Thanks for any advise.

User-agent: *
Disallow: /wp-admin
Disallow: /wp-includes
Disallow: /wp-content/plugins
Disallow: /wp-content/cache
Disallow: /wp-content/themes
Disallow: /trackback
Disallow: /feed
Disallow: */feed
Disallow: /category/*/*
Disallow: */trackback
Disallow: */*/trackback
Disallow: /*?*
Disallow: /*?
Disallow: /?month*
Allow: /wp-content/uploads

# Google Image
User-agent: Googlebot-Image
Disallow:
Allow: /*

# Google AdSense
User-agent: Mediapartners-Google*
Disallow:
Allow: /*

# Internet Archiver Wayback Machine
User-agent: ia_archiver
Disallow: /

# digg mirror
User-agent: duggmirror
Disallow: /

[edited by: encyclo at 12:53 am (utc) on Jan. 13, 2008]
[edit reason] switched to example.com [/edit]

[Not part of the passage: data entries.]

DFT results

| Formula | Space group | Method | Result | measured |
|---|---|---|---|---|
| V2MoCr | R-3m | r2SCAN | absorptive part of the interband relative permittivity at 3 eV 27; absorptive part of the interband relative permittivity at 5 eV 12 | - |
| FeRuRh4 | Pmmm | r2SCAN | plasma frequency ω_p 3.46 eV; root-mean-square Fermi velocity 2.49 ×10⁵ m/s; interconnect figure of merit ρλ 11.4 ×10⁻¹⁶ Ω m²; minimum unscreened plasma frequency 3.16 eV; Drude plasma energy (maximum over directions) 3.87 eV; ρλ along the most favorable axis 10.1 ×10⁻¹⁶ Ω m² | - |
| La10Sn3Sb3 | P-62m | r2SCAN | plasma frequency ω_p 1.88 eV; root-mean-square Fermi velocity 2.71 ×10⁵ m/s; interconnect figure of merit ρλ 46.6 ×10⁻¹⁶ Ω m²; minimum unscreened plasma frequency 1.61 eV; Drude plasma energy (maximum over directions) 2.32 eV; ρλ along the most favorable axis 35.4 ×10⁻¹⁶ Ω m² | - |
| C12H8AgN3O5 | P-1 | r2SCAN+rVV10 | formation energy -0.16 eV/atom | - |
| C5H5CuN3O6 | C2/c | HSE06 | maximum magnitude of the atomic-sphere moment μ(Cu) 0.75 μB | - |
| Mn4B3 | Pnma | r2SCAN | magnetization M 0.00 Bohr magnetons per atom | - |
| ZrIn2Al | I4/mmm | r2SCAN | incompressibility 93 GPa | - |
| Ge3Si2O(PO4)6 | P-31c | r2SCAN | electron density-of-states effective mass 0.66 m₀; N_C (300 K) 1.4e+19 cm⁻³; splitting between the lowest and second-lowest conduction bands 0.35 eV; effective mass (holes) 6.3 m₀; DOS effective mass m*_DOS (holes) 9.6 m₀; N_v at 300 K 7.4e+20 cm⁻³ | - |
| CaAgP3O9 | P-1 | r2SCAN+SOC | VB spin splitting 0.00 meV; spin-splitting coefficient α_VB 0.00 eV Å; spin-orbit-induced spin splitting in the conduction band 0.00 meV; linear spin-splitting coefficient of the conduction band 0.00 eV Å | - |
| WCrB | Pnma | r2SCAN | real dielectric function ε_1(633 nm) 1.7; ε_2 at 633 nm 21 | - |
| Fe4CoIr | C2/m | r2SCAN | Fe 3d electron count per atom (filled states) 6.7; DOS-weighted average of E − E_F over occupied Fe 3d states -3.10 eV; Co 3d electron count per atom (filled states) 7.7; DOS-weighted average of E − E_F over occupied Co 3d states -2.82 eV; Ir 5d electron count per atom (filled states) 8.1; DOS-weighted average of E − E_F over occupied Ir 5d states -3.52 eV | - |
| EuUO3 | Pnma | HSE06 | calculated direct band gap 2.09 eV | - |
| TlCoCl3 | Pbca | r2SCAN+U shifted to the HSE06 gap | direct absorption onset at α = 1 μm⁻¹ 4.29 eV; calculated E_onset − E_g 0.13 eV; direct absorption onset at α = 10 μm⁻¹ 4.95 eV; direct-transition absorption coefficient α(589 nm) 0.00 per μm; η_max of an ideal 0.5 μm thick solar cell (direct transitions only) 0.0 % | - |
| Hf2Ru5B2Sb | P4/mbm | r2SCAN | average Bader volume of Hf 12.4 Å^3; average Bader volume of Ru 16.1 Å^3; average Bader volume of B 7.8 Å^3; average Bader volume of Sb 16.3 Å^3 | - |
| CeMg4N4 | C2/m | r2SCAN | formation energy -1.01 eV/atom | - |
| Rb3Li2F6 | Fmmm | r2SCAN | electric field gradient V_zz at Li -0.03 ×10²¹ V/m² | - |
| Mg6PdGa | I4/mmm | r2SCAN | spectral extent of optical hyperbolicity 0.00 eV; ⟨ε_2^inter⟩ (800–2500 nm) 57 | - |
| Ba2Au2In | Cmmm | r2SCAN | Ba 5p electron count per atom (filled states) 6.0; DOS-weighted average of E − E_F over occupied Ba 5p states -14.03 eV; Au 5d electron count per atom (filled states) 9.8; DOS-weighted average of E − E_F over occupied Au 5d states -4.61 eV; In 5s electron count per atom (filled states) 1.7; DOS-weighted average of E − E_F over occupied In 5s states -5.10 eV | - |
| LaGaN | Cmcm | r2SCAN | average volume per atom 18.3 A^3/atom | - |
| Sc5ZrPt4 | P4/mmm | r2SCAN | plasma frequency ω_p 5.19 eV; root-mean-square Fermi velocity 5.60 ×10⁵ m/s; interconnect figure of merit ρλ 11.2 ×10⁻¹⁶ Ω m²; minimum unscreened plasma frequency 3.00 eV; Drude plasma energy (maximum over directions) 5.99 eV; ρλ along the most favorable axis 8.79 ×10⁻¹⁶ Ω m² | - |
| BaAs2Te4 | Fdd2 | HSE06 | calculated band-gap energy 0.83 eV | - |
| C14H18N2O5Zn | C2/c | r2SCAN+rVV10 | N 2p electron count per atom (filled states) 3.6; N 2p-band center vs. VBM (occupied states) -5.07 eV; H 1s electron count per atom (filled states) 0.7; H 1s-band center vs. VBM (occupied states) -6.07 eV; Zn 3d electron count per atom (filled states) 10; Zn 3d-band center vs. VBM (occupied states) -4.81 eV | - |
| galena (PbS) | - | r2SCAN+rVV10 | C11 149 GPa; C12 16.7 GPa; C44 20.0 GPa | C11 = 127 GPa (rock salt, 300 K), C12 = 29.8 GPa (300 K), C44 = 25 GPa (single crystal) |
| PdC6N2H18Cl2 | C2/m | r2SCAN+rVV10 | mean Bader charge on nitrogen atoms -1.06 e; mean Bader charge on hydrogen atoms 0.11 e; mean Bader charge on palladium atoms 0.71 e; mean Bader charge on carbon atoms 0.11 e; mean Bader charge on chlorine atoms -0.59 e | - |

7:44 pm on Dec 15, 2007 (gmt 0)

Junior Member

10+ Year Member

joined:June 23, 2005
posts: 63
votes: 0


Problem solved ( I think...). I used instead the WP XML sitemap plugin and add my external sites manual.
12:36 am on Jan 13, 2008 (gmt 0)

Senior Member

WebmasterWorld Senior Member g1smd is a WebmasterWorld Top Contributor of All Time 10+ Year Member Top Contributors Of The Month

joined:July 3, 2002
posts:18903
votes: 0


The partial URL in robots.txt is matched "from the left" so there is no point whatsoever in having wildcards at the extreme right of the disallow statement.